- [Work instruction]
Will you return, word for word, only the lines from the top of the data below down to and including the one with "Si 1.609 0.861 14.56"?

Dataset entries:
────────────────────

N -6.95 10.353 10.463
Si -5.977 1.943 12.144
Si 2.927 1.979 12.121
Si -7.272 4.696 12.13
Si 1.557 4.712 12.139
Si -6.006 7.447 12.128
Si -7.292 10.214 12.145
Si -2.878 1.912 12.196
Si -1.568 4.669 12.175
Si -11.783 7.399 12.168
Si -2.853 7.444 12.161
Si -10.451 10.159 12.172
O 4.485 1.778 12.331
O -8.85 4.417 12.351
O 0.001 4.354 12.439
O -4.442 7.108 12.381
O -8.866 9.862 12.391
O -4.423 1.59 12.54
N -1.925 0.67 12.919
N 1.973 0.73 12.874
N -2.494 3.427 12.927
N -6.367 3.468 12.918
N 2.497 3.488 12.871
N -10.867 6.139 12.904
N -6.933 6.216 12.894
N -1.962 6.166 12.913
N -11.373 8.908 12.921
N -2.428 8.9 12.912
N -6.362 8.96 12.873
Si -1.555 0.818 14.599
Si 1.609 0.861 14.56
Si -6.04 3.592 14.584
Si -2.879 3.561 14.602
Si -1.591 6.33 14.583
Si -7.318 6.359 14.561
Si -6 9.095 14.551
O 0.021 1.165 14.798
O -8.902 6.662 14.791
O -4.432 9.379 14.822
O -4.457 3.872 14.858
N -2.49 2.054 15.345
N -1.953 4.815 15.331
N -6.944 4.858 15.328
N -6.406 7.598 15.324
N -2.513 7.558 15.348
N -10.834 10.306 15.335
N -6.949 10.32 15.263
Si -2.888 1.892 17.031
Si -1.582 4.663 17.004
Si -6.038 7.481 17.007
Si -7.337 10.218 16.955
O -4.471 7.111 17.246
O -8.904 9.822 17.182
N -2.533 3.442 17.728
N -6.404 8.988 17.745

A periodic cell (N64O32Si63Sn, charge -1, atomic moments summing to 0.7 μB), relaxed in r2SCAN:
160
Lattice="-8.8846 0 9.712 8.8846 0 9.712 -8.8846 11.0019 0" pbc="T T T"
N -6.341 7.503 0.737
O -0.468 1.398 0.975
Si -1.583 4.658 2.433
Si -6.021 7.406 2.421
Si -7.347 10.145 2.415
Si -2.986 1.931 2.471
O -4.448 7.094 2.711
O -8.928 9.881 2.758
N -2.06 0.674 3.215
N 1.969 0.652 3.167
N -2.523 3.435 3.191
N -6.955 6.167 3.175
N -6.416 8.901 3.188
Si 1.568 0.796 4.827
Si -6.01 3.568 4.816
Si -1.592 0.83 4.851
Si -2.869 3.594 4.866
Si -7.316 6.3 4.853
Si -1.57 6.339 4.86
Si -11.765 9.079 4.872
Si -6.026 9.052 4.85
Si -2.875 9.095 4.888
O -0.007 1.119 5.059
O -4.445 3.927 5.085
O -8.884 6.639 5.114
O -4.456 9.393 5.116
N -6.325 2.04 5.527
N 2.487 2.032 5.607
N -2.449 2.103 5.624
N -6.957 4.782 5.598
N -1.951 4.838 5.622
N -6.378 7.533 5.605
N -2.487 7.582 5.627
N -10.858 10.332 5.632
N -6.96 10.29 5.603
Si -5.935 1.895 7.2
Si 2.857 1.887 7.277
Si -2.797 1.951 7.293
Si -7.316 4.622 7.276
Si 1.574 4.646 7.27
Si -1.56 4.694 7.29
Si -11.754 7.42 7.302
Si -6.019 7.391 7.279
Si -2.863 7.433 7.298
Si -7.331 10.145 7.272
Si -10.472 10.172 7.298
Si -1.561 10.202 7.344
O 4.432 1.574 7.522
O -4.362 1.685 7.501
O -8.897 4.321 7.534
O 0.004 4.351 7.515
O -4.438 7.103 7.536
O -8.902 9.822 7.524
N -6.72 0.561 7.791
N 1.928 0.65 8.036
N -6.379 3.381 8.017
N 2.466 3.389 8.03
N -6.946 6.143 8.025
N 1.954 6.139 8.03
N -6.415 8.899 8.026
N -1.917 0.686 8.057
N -2.427 3.44 8.066
N -10.828 6.182 8.06
N -1.939 6.193 8.054
N -11.404 8.935 8.057
N -2.49 8.938 8.063
Sn -7.687 0.993 9.58
Si -1.579 0.83 9.737
Si 1.569 0.804 9.71
Si -5.955 3.575 9.697
Si -2.839 3.598 9.723
Si 2.814 3.577 9.704
Si 5.889 3.609 9.731
Si -10.481 6.318 9.735
Si -7.328 6.287 9.698
Si -1.564 6.339 9.729
Si 1.566 6.311 9.699
Si -6.048 9.044 9.697
Si -14.952 9.056 9.702
Si -11.796 9.084 9.728
Si -2.902 9.059 9.729
Si 7.114 0.885 9.866
O -4.396 4.009 9.889
O 4.344 4.077 9.914
O 0.004 6.7 9.946
O -13.368 9.405 9.944
O -4.48 9.367 9.935
O 0 1.144 9.983
O -8.9 6.616 9.969
N -6.939 4.789 10.45
N 1.836 4.779 10.449
N -6.402 7.531 10.443
N 2.516 2.045 10.457
N -6.22 2.115 10.5
N -2.502 2.08 10.493
N 5.994 2.059 10.468
N -10.874 4.802 10.482
N -1.909 4.826 10.492
N -11.401 7.574 10.487
N -2.511 7.558 10.484
N -15.938 10.19 10.473
N -10.862 10.326 10.488
N -6.968 10.288 10.453
N -2.039 10.306 10.508
Si -5.974 1.903 12.145
Si 2.816 1.911 12.149
Si -7.312 4.628 12.124
Si 1.531 4.669 12.133
Si -6.021 7.381 12.11
Si -7.333 10.139 12.127
Si -2.859 1.92 12.173
Si -1.585 4.677 12.171
Si -11.764 7.425 12.164
Si -2.88 7.418 12.158
Si -10.466 10.168 12.157
Si -1.609 10.191 12.166
O -8.894 4.34 12.377
O -0.025 4.339 12.443
O -4.45 7.06 12.376
O -8.901 9.788 12.369
O -4.41 1.575 12.481
O 4.354 1.599 12.55
N -6.376 8.897 12.848
N -1.908 0.685 12.92
N 1.874 0.663 12.862
N -6.385 3.409 12.91
N -2.507 3.436 12.925
N 2.467 3.437 12.865
N -6.949 6.148 12.874
N -10.825 6.182 12.9
N -1.953 6.184 12.921
N -11.398 8.94 12.922
N -2.519 8.923 12.915
Si -7.31 6.291 14.548
Si -6.017 9.021 14.521
Si -1.554 0.831 14.603
Si 1.576 0.79 14.556
Si -6.021 3.544 14.572
Si -2.875 3.572 14.601
Si -1.577 6.328 14.593
O -4.451 3.873 14.847
O -8.876 6.645 14.809
O -4.46 9.381 14.814
O 0.017 1.155 14.854
N -7.008 10.221 15.211
N -6.951 4.786 15.312
N -6.359 7.513 15.294
N -2.488 7.577 15.346
N -2.476 2.072 15.364
N -1.96 4.823 15.352
N -10.844 10.34 15.374
Si -7.273 10.113 16.909
Si -2.875 1.92 17.036
Si -1.587 4.664 17.027
Si -6.008 7.376 16.979
O -4.435 7.061 17.234
O -8.864 9.889 17.236
N -6.412 8.86 17.726
N -1.951 0.703 17.846
N -2.543 3.442 17.783

A periodic cell (N32O16Si31Sn, charge -4), relaxed in r2SCAN:
80
Lattice="8.8846 -5.5009 0 -8.8846 -5.5009 0 0 -5.5009 -9.712" pbc="T T T"
Si -2.836 -13.068 -9.685
Si -1.614 -10.249 -9.698
Si 2.824 -7.301 -9.704
O -4.406 -12.689 -9.517
O 4.487 -12.518 -9.544
Si 7.612 -10.356 -9.499
O -0.035 -9.891 -9.5
N 2.573 -14.325 -8.986
N -7.026 -11.683 -9.037
N 2.011 -11.591 -8.995
N -2.57 -9.031 -8.964
N 2.486 -8.888 -9.02
N -1.943 -11.766 -8.948
N 6.454 -9.054 -8.91
N -1.915 -6.37 -8.937
O -0.284 -5.018 -7.923
Si 1.307 -6.101 -7.483
Si -6.018 -9.036 -7.364
Si -1.548 -11.882 -7.284
Si 1.633 -11.756 -7.326
Si 5.99 -9.152 -7.269
Si -2.878 -9.088 -7.264
Si 2.816 -8.919 -7.334
Si -1.392 -6.266 -7.281
O 0.05 -12.114 -7.088
O 4.387 -9.296 -7.087
O -4.451 -9.391 -6.992
O 0.029 -6.939 -6.728
N 2.54 -12.993 -6.557
N -6.944 -10.223 -6.552
N 1.931 -10.227 -6.577
N 2.511 -7.408 -6.629
N -2.416 -13.148 -6.511
N -1.965 -10.379 -6.531
N -2.462 -7.606 -6.533
N 6.644 -10.463 -6.395
Si 2.886 -7.316 -4.999
Si -1.567 -10.205 -4.86
Si 1.597 -10.095 -4.892
Si -2.864 -7.474 -4.889
Si 6.043 -7.455 -4.861
Si -6.028 -7.366 -4.887
Si 1.546 -4.613 -4.923
Si -1.651 -4.743 -4.843
O 4.483 -7.054 -4.677
O -0.062 -4.394 -4.672
O 0.001 -9.833 -4.65
O -4.438 -7.144 -4.607
N 2.536 -8.82 -4.213
N 2.016 -6.081 -4.151
N -1.903 -11.732 -4.114
N 1.971 -11.608 -4.143
N -2.5 -8.982 -4.094
N 6.373 -8.964 -4.076
N -6.476 -8.847 -4.12
N -1.981 -6.243 -4.059
Si 2.868 -8.987 -2.525
Si 1.648 -6.23 -2.493
Si 2.841 -3.451 -2.455
Si -2.859 -9.174 -2.404
Si -1.558 -6.394 -2.418
Si 7.305 -6.358 -2.411
Si -7.321 -6.186 -2.427
Si -2.883 -3.635 -2.419
O 0.01 -12.176 -2.254
O 0.056 -6.544 -2.316
O 4.417 -9.433 -2.233
O -4.478 -9.333 -2.246
N 1.779 -10.103 -1.917
N 2.666 -7.419 -1.78
N 6.431 -7.663 -1.671
N -6.347 -7.436 -1.718
N -1.995 -4.902 -1.655
N 1.917 -4.711 -1.714
N -2.053 -10.439 -1.645
N -2.414 -7.666 -1.65
Sn 0.635 -9.014 -0.448
Si 2.912 -7.373 -0.032
Si 1.574 -4.609 -0.029
Si -2.865 -1.988 -0.002
C -1.118 4.948 14.785
C 5.367 5.033 14.834
H 0.68 0.047 14.948
C 7.573 8.774 14.851
H 5.33 7.842 15.049
H 1.357 3.267 15.062
H 3.096 8.707 15.076
H -0.61 1.862 15.219
H 5.916 1.852 15.186
H 8.359 5.587 15.248
H -1.171 9.899 15.242
N -1.511 3.715 15.275
H 2.899 4.135 15.255
H -0.207 7.434 15.28
N 3.8 0.206 15.357
H 8.658 0.974 15.352
N 5.862 3.904 15.42
H 3.733 7.138 15.409
N 8.052 7.64 15.449
C 7.826 0.278 15.538
H 5.993 11.1 15.562
C 2.24 3.376 15.706
H -1.902 7.784 15.662
N 2.911 2.111 15.819
C 4.756 7.237 15.771
N 2.251 10.418 15.795
C 7.063 11.034 15.77
N -1.311 5.777 15.883
N 5.309 5.921 15.879
N 7.488 9.666 15.893
H 1.811 6.549 16.019
C -1.032 7.193 15.958
H 7.208 0.668 16.354
C -1.93 3.788 16.585
H 0.356 0.096 16.691
C 4.068 0.448 16.68
H 1.922 3.707 16.694
H 4.773 7.732 16.744
C 6.123 4.08 16.754
C 8.3 7.829 16.787
C 3.514 1.657 16.97
C -1.807 5.081 16.965
H -0.745 7.441 16.983
H 10.668 2.919 17.122
C 5.765 5.356 17.052
C 1.877 6.341 17.092
C 7.941 9.106 17.074
H 2.78 5.737 17.267
H -1.337 11.232 17.275
H 6.529 3.293 17.368
H 1.01 5.715 17.353
H 8.692 7.044 17.411
H 9.953 0.459 17.471
Hf 2.158 9.55 17.629
H 3.513 2.235 17.879
H -2.016 5.565 17.904
N 1.898 7.55 17.877
H 5.791 5.91 17.975
H -4.979 9.661 17.996
H 5.533 11.403 18.095
C 4.456 11.435 18.318
N 3.919 10.106 18.518
H 7.696 0.845 18.668
N 0.667 10.485 18.694
H 5.95 1.005 18.899
H -0.566 8.82 19.034
C 6.826 0.381 19.142
H 10.318 0.605 19.207
H 5.736 9.285 19.208
H -1.379 10.376 19.242
C 1.825 7.247 19.296
C -0.426 9.843 19.391
C 4.68 9.38 19.508
H 2.652 6.597 19.621
H 0.884 6.737 19.555
H 4.289 8.369 19.64
H 1.871 8.161 19.903
H 6.977 0.441 20.231
H -0.257 9.802 20.479
H 4.667 9.876 20.492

────────────────────

- [Reply]
N -6.95 10.353 10.463
Si -5.977 1.943 12.144
Si 2.927 1.979 12.121
Si -7.272 4.696 12.13
Si 1.557 4.712 12.139
Si -6.006 7.447 12.128
Si -7.292 10.214 12.145
Si -2.878 1.912 12.196
Si -1.568 4.669 12.175
Si -11.783 7.399 12.168
Si -2.853 7.444 12.161
Si -10.451 10.159 12.172
O 4.485 1.778 12.331
O -8.85 4.417 12.351
O 0.001 4.354 12.439
O -4.442 7.108 12.381
O -8.866 9.862 12.391
O -4.423 1.59 12.54
N -1.925 0.67 12.919
N 1.973 0.73 12.874
N -2.494 3.427 12.927
N -6.367 3.468 12.918
N 2.497 3.488 12.871
N -10.867 6.139 12.904
N -6.933 6.216 12.894
N -1.962 6.166 12.913
N -11.373 8.908 12.921
N -2.428 8.9 12.912
N -6.362 8.96 12.873
Si -1.555 0.818 14.599
Si 1.609 0.861 14.56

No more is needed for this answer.